The text below about update queries on the metrics table is to be checked against three statements. For each one, answer yes or no as to whether it agrees with the text, and quote the deciding words exactly.
1. The data is different.
2. The writer asks whether it matters in which phase it is run.
3. The writer suggests that two separate smaller queries may be slower.

Document section START

The data is exactly the same.

So two question:

  1. does it matter in which phase you run it?
  2. why does it take a lot longer if you run it later? Is there maybe a index created to the metrics table in the meantime that affects this somehow?

edit: ok, so maybe there are just a lot more hits with that query https://github.com/pkp/ojs/blob/master/dbscripts/xml/upgrade/3.1.0_update.xml#L89-L90? So @bozana, is that something that is supposed to happen before this https://github.com/pkp/ojs/blob/master/dbscripts/xml/upgrade/3.1.1_update.xml#L32?

@bozana,
what if you would first have
UPDATE metrics m, submission_file_settings sfs SET m.assoc_id = sfs.file_id WHERE m.assoc_type = 515 AND sfs.setting_name = 'old-supp-id' AND sfs.setting_value = m.assoc_id
then
UPDATE metrics m, submission_file_settings sfs SET m.assoc_id = sfs.file_id WHERE m.assoc_type = 531 AND sfs.setting_name = 'old-supp-id' AND sfs.setting_value = m.assoc_id
and finally
UPDATE metrics SET assoc_type = 531 WHERE assoc_type = 515 AND assoc_id IN (SELECT file_id FROM submission_supplementary_files)
UPDATE metrics SET assoc_type = 531 WHERE assoc_type = 515 AND assoc_id IN (SELECT file_id FROM submission_artwork_files)

Would that mess something up? I think that mysql is struggling because running the two last queries first and the running the update with 531 has just so many hits. Maybe it will be faster in two separate smaller queries?

Document section END
Dataset entries START

Relaxed structures: F-43m InP(110) on Pnma LaLuO3(100)

2 cells of InP(110) on 1 of LaLuO3(100), with [001] along [001]; the film is strained by −0.4% and −1.8% in the plane and +1.1% along its normal. The learned potential PET-MAD placed the film on the substrate, for up to three pairs of terminations. DFT then relaxed up to 6 Å on each side of the interface, with the rest of the substrate held and the rest of the film rigid, and the same atoms of each slab alone.

The interface (22 In, 14 La, 14 Lu, 42 O and 22 P atoms), relaxed in r2SCAN+rVV10:
114
Lattice="5.7778 0 0 0 8.2952 0 0 0 56" pbc="T T F"
O 3.693 0.135 6.7
O 3.691 4.013 6.701
O 0.62 2.074 7.246
La 2.971 6.224 7.344
Lu 5.632 0.097 7.598
Lu 5.629 4.053 7.597
La 2.863 2.075 7.704
O 5.24 6.221 7.753
O 1.671 4.697 8.739
O 1.673 7.745 8.738
O 4.712 0.478 9.422
O 4.71 3.668 9.422
O 2.211 2.074 10.205
La 0.128 6.221 10.191
Lu 2.869 0.005 10.503
Lu 2.869 4.143 10.504
O 3.552 6.222 10.759
La 5.707 2.074 10.863
O 1.131 4.659 11.711
O 1.131 7.784 11.711
O 4.02 0.511 12.339
O 4.02 3.636 12.339
O 0.673 2.074 13.232
La 2.809 6.221 13.225
Lu 0 0 13.514
Lu 0 4.148 13.514
La 2.969 2.074 13.803
O 5.105 6.221 13.795
O 1.758 4.659 14.689
O 1.758 7.784 14.689
O 4.647 0.511 15.317
O 4.647 3.636 15.317
O 2.216 2.074 16.21
La 0.08 6.221 16.203
Lu 2.889 0 16.492
Lu 2.889 4.148 16.492
La 5.698 2.074 16.781
O 3.562 6.221 16.773
O 1.131 4.659 17.667
O 1.131 7.784 17.667
O 4.02 0.511 18.295
O 4.02 3.636 18.295
O 0.673 2.074 19.188
La 2.809 6.221 19.181
Lu 0 0 19.47
Lu 0 4.148 19.47
La 2.969 2.074 19.759
O 5.105 6.221 19.751
O 1.758 4.659 20.645
O 1.758 7.784 20.645
O 4.642 0.524 21.243
O 4.643 3.623 21.243
O 2.278 2.073 22.276
La 0.052 6.221 22.315
Lu 2.907 4.157 22.388
Lu 2.907 8.285 22.388
La 5.702 2.073 22.713
O 3.484 6.221 22.654
O 1.187 4.542 23.638
O 1.185 7.902 23.636
O 4.089 0.448 24.206
O 4.088 3.698 24.207
O 0.516 2.073 25.049
O 5.25 6.221 24.961
La 2.917 6.218 25.056
La 2.786 2.072 25.317
Lu 0.064 4.213 25.416
Lu 0.064 8.229 25.415
O 1.994 4.332 26.364
O 1.993 8.101 26.363
P 4.432 2.062 27.882
P 4.558 6.209 27.948
In 2.991 4.213 28.239
In 2.992 8.208 28.238
In 5.722 2.061 30.085
P 1.412 4.131 30.198
In 5.733 6.208 30.175
P 1.413 8.286 30.197
P 4.338 2.06 32.244
In 2.861 0.001 32.286
In 2.862 4.119 32.286
P 4.304 6.208 32.28
In 5.744 2.058 34.377
P 1.424 4.132 34.376
In 5.744 6.205 34.377
P 1.424 8.28 34.376
P 4.313 2.058 36.48
In 2.855 4.131 36.48
P 4.313 6.206 36.48
In 2.855 8.279 36.48
In 5.744 2.058 38.584
P 1.424 4.132 38.583
In 5.744 6.205 38.584
P 1.424 8.28 38.583
P 4.313 2.058 40.687
In 2.855 4.131 40.687
P 4.313 6.206 40.687
In 2.855 8.279 40.687
In 5.744 2.058 42.791
P 1.424 4.132 42.79
In 5.744 6.205 42.791
P 1.424 8.28 42.79
P 4.344 2.061 44.917
In 2.877 4.135 44.858
P 4.344 6.209 44.917
In 2.877 8.283 44.858
P 1.433 4.135 46.969
P 1.433 8.283 46.969
In 5.755 2.061 47.072
In 5.755 6.209 47.072
In 3.274 4.139 48.668
In 3.274 8.286 48.668
P 4.508 2.063 49.325
P 4.508 6.211 49.325

The strained slab of F-43m InP(110) alone (22 In and 22 P atoms), relaxed in r2SCAN+rVV10:
44
Lattice="5.7778 0 0 0 8.2952 0 0 0 34.56" pbc="T T F"
P 4.532 2.054 6.523
P 4.532 6.201 6.523
In 3.295 4.128 7.189
In 3.295 8.275 7.189
In 5.763 2.052 8.774
In 5.763 6.2 8.774
P 1.448 4.126 8.893
P 1.448 8.274 8.893
P 4.365 2.049 10.941
P 4.365 6.197 10.941
In 2.898 4.123 10.998
In 2.898 8.271 10.998
In 5.765 2.044 13.071
P 1.445 4.119 13.071
In 5.765 6.192 13.071
P 1.445 8.267 13.071
P 4.334 2.045 15.175
In 2.876 4.118 15.175
P 4.334 6.193 15.175
In 2.876 8.266 15.175
In 5.765 2.044 17.278
P 1.445 4.119 17.278
In 5.765 6.192 17.278
P 1.445 8.267 17.278
P 4.334 2.045 19.381
In 2.876 4.118 19.382
P 4.334 6.193 19.381
In 2.876 8.266 19.382
In 5.765 2.044 21.485
P 1.445 4.119 21.485
In 5.765 6.192 21.485
P 1.445 8.267 21.485
P 4.365 2.048 23.612
In 2.898 4.122 23.552
P 4.365 6.195 23.612
In 2.898 8.27 23.552
P 1.453 4.122 25.664
P 1.453 8.27 25.664
In 5.776 2.048 25.767
In 5.776 6.196 25.767
In 3.295 4.125 27.363
In 3.295 8.273 27.363
P 4.529 2.05 28.02
P 4.529 6.198 28.02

Dataset entries END

▶ **Your solution**
1. No: "The data is exactly the same."
2. Yes: "does it matter in which phase you run it?"
3. No: "Maybe it will be faster in two separate smaller queries?"